Monday, January 03, 2011

God and Mammon

There is no supernatural being or mythic deity by the name of Mammon. However, it is the Syriac and Hebraic word for 'riches', and according to some accounts, 'surety' or 'that in which one puts financial trust'.

It strikes me that when we put God and Mammon together as an antagonistic pair, we are also putting a qualitative paradigm and a quantitative one in opposition. God is uncountable, beyond measure, and willing to deal with absolutes; Mammon is that which must be counted, measured and evaluated exactly in order to mean anything to anybody.

When we educate a child so that values are inculcated and that pupil learns to develop those values (within the context of personal limitations and circumstances), it is qualitative development.
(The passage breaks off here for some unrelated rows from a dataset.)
First-principles data

| Crystal | Space group | Case | Method | Remark | CBM effective mass [m_0] | expt. |
|---|---|---|---|---|---|---|
| AgHgAsS3 | Cc | - | PBE+D3(BJ) | - | 0.52 | - |
| ordered Ga0.25Al0.75N | Pm, No. 6 | sheared by +3.6% between the [100] and [010] axes | r²SCAN | - | 0.29 | - |
| CdZnTe2 | Cm | +3% biaxial strain in the (001) plane | optB88-vdW | - | 0.06 | - |
| Ti2GeSiO8 | C2/m | - | LAK | - | 0.77 | - |
| Hf2ZrSn3N8 | P1 | - | PBEsol | - | 0.27 | - |
| hafnium orthosilicate (HfSiO4) | Cmmm, No. 65 | - | WC | - | 0.53 | - |
| MgLa2TiO6 | P2_1/c, No. 14 | uniaxial strain ε = +1.6% along [100] | PBEsol | - | 2.03 | - |
| magnesium metagermanate (MgGeO3) | I4/mcm, No. 140 | at 10 GPa | PBE | - | 0.32 | - |
| NaAuBr2 | R-3m, No. 166 | at 2 GPa | GLLB-SC | - | 0.29 | - |
| Ba2PbHfO6 | P4/mmm, No. 123 | - | WC | - | 0.25 | - |
| ordered Cd0.5Zn0.5WO4 | P2, No. 3 | sheared by +4.5% between the [001] and [010] axes | mBJ | - | 2.83 | - |
| SnSiO4 | R-3m | at 8 GPa | r²SCAN | - | 0.61 | - |
| ordered HfSnTe0.5S1.5Se2 | - | sheet, biaxially strained in plane by +1% | PBE | doubtful: the gap is so narrow that the bands may be inverted | 0.81 | - |
| Pb2HfSnO6 | I4mm | - | LDA | - | 0.32 | - |
| 8H-silicon carbide | P6_3mc, No. 186 | uniaxial strain ε = +0.8% along [1-100] | GFN1-xTB (tight binding) | doubtful | 0.53 | unstrained SiC (α, wurtzite, P63mc): electron mass = 0.6 m_e |
| cadmium sulphide (CdS) | P6_3mc, No. 186 | - | PBE | - | 0.13 | CdS (hexagonal, P63mc): electron mass = 0.21 m_e |
| Ca2ScTaO6 | P4/mmm, No. 123 | - | PBE | doubtful | 0.44 | - |
| ordered Mg0.6Zn0.4O | I4/mmm, No. 139 | - | PBEsol+U | - | 0.28 | - |
| ordered Hf0.5Zr0.5SiO4 | C222, No. 21 | - | PBEsol | doubtful | 1.17 | - |
| 4H-ZnS | P63mc | +0.75% biaxial strain in the (0001) plane | r²SCAN | - | 0.19 | unstrained ZnS (hexagonal (C6v)): electron mass = 0.28 m_e (single crystal) |
| ordered In0.5Ga0.5Se | - | sheet, biaxially strained in plane by -1.5% | rev-vdW-DF2 | - | 0.16 | - |
| KCuHgI4 | P222 | - | PBE | - | 0.39 | - |
| ZrSi3O8 | Fmm2, No. 42 | +3% biaxial strain parallel to (100) | GLLB-SC | - | 1.20 | - |
| Se5Te | C2, No. 5 | -1.5% biaxial strain parallel to (010) | PBE+D3(BJ) | doubtful | 0.28 | - |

When we educate a child so that the score on Test 1 is evaluated as a baseline such that the score on Test 2 is seen as 'improvement' or 'decline', that is using a Mammonistic approach — we have put faith in numbers which may not actually reflect the growth of a human being.

Perhaps that is why Christians are told to not conform to the world — it isn't a call to be unworldly, but to be non-conformist: to not easily lend oneself to description by numbers and words, or to not be controlled by the formal rubrics of human society. If everything is numbers, then we shall cast a wary eye over numbers and make sure they are servants and not masters.

That is not to say that science and engineering are of no value. On the contrary, they are supreme in their sphere of producing results that are eminently reproducible. We can have faith in switching on a light or in walking over a bridge. We can use the methods of the quantitative without fear. But we should be very, very careful in using those methods to handle the individuals we teach.

It is a simple argument even for non-theists: since humans are vastly different and very complex, specific means of evaluation and education are likely to have statistically measurable effects, but they are unlikely to have the same effects for each individual. Hence, when we use quantitative manipulations on humans, no single real human is likely to be optimally developed by those manipulations.

Then again, since humans are vastly different and very complex, we have to put our faith in something if we are to imagine that education is of use. And some education, as far as we have been able to see, indeed looks to be of great use.

How then to decide whether Mammon is of any use at all in education? The answer is a simple one: in Luke 16, the righteous are told to make righteous use of unrighteous Mammon — for if one is unable to be trustworthy with quantitative wealth, how can one be trustworthy with that which is more valuable?

And that is why we have to deal with both as honestly as we can, serving God and measuring Mammon — rendering to each its appropriate due.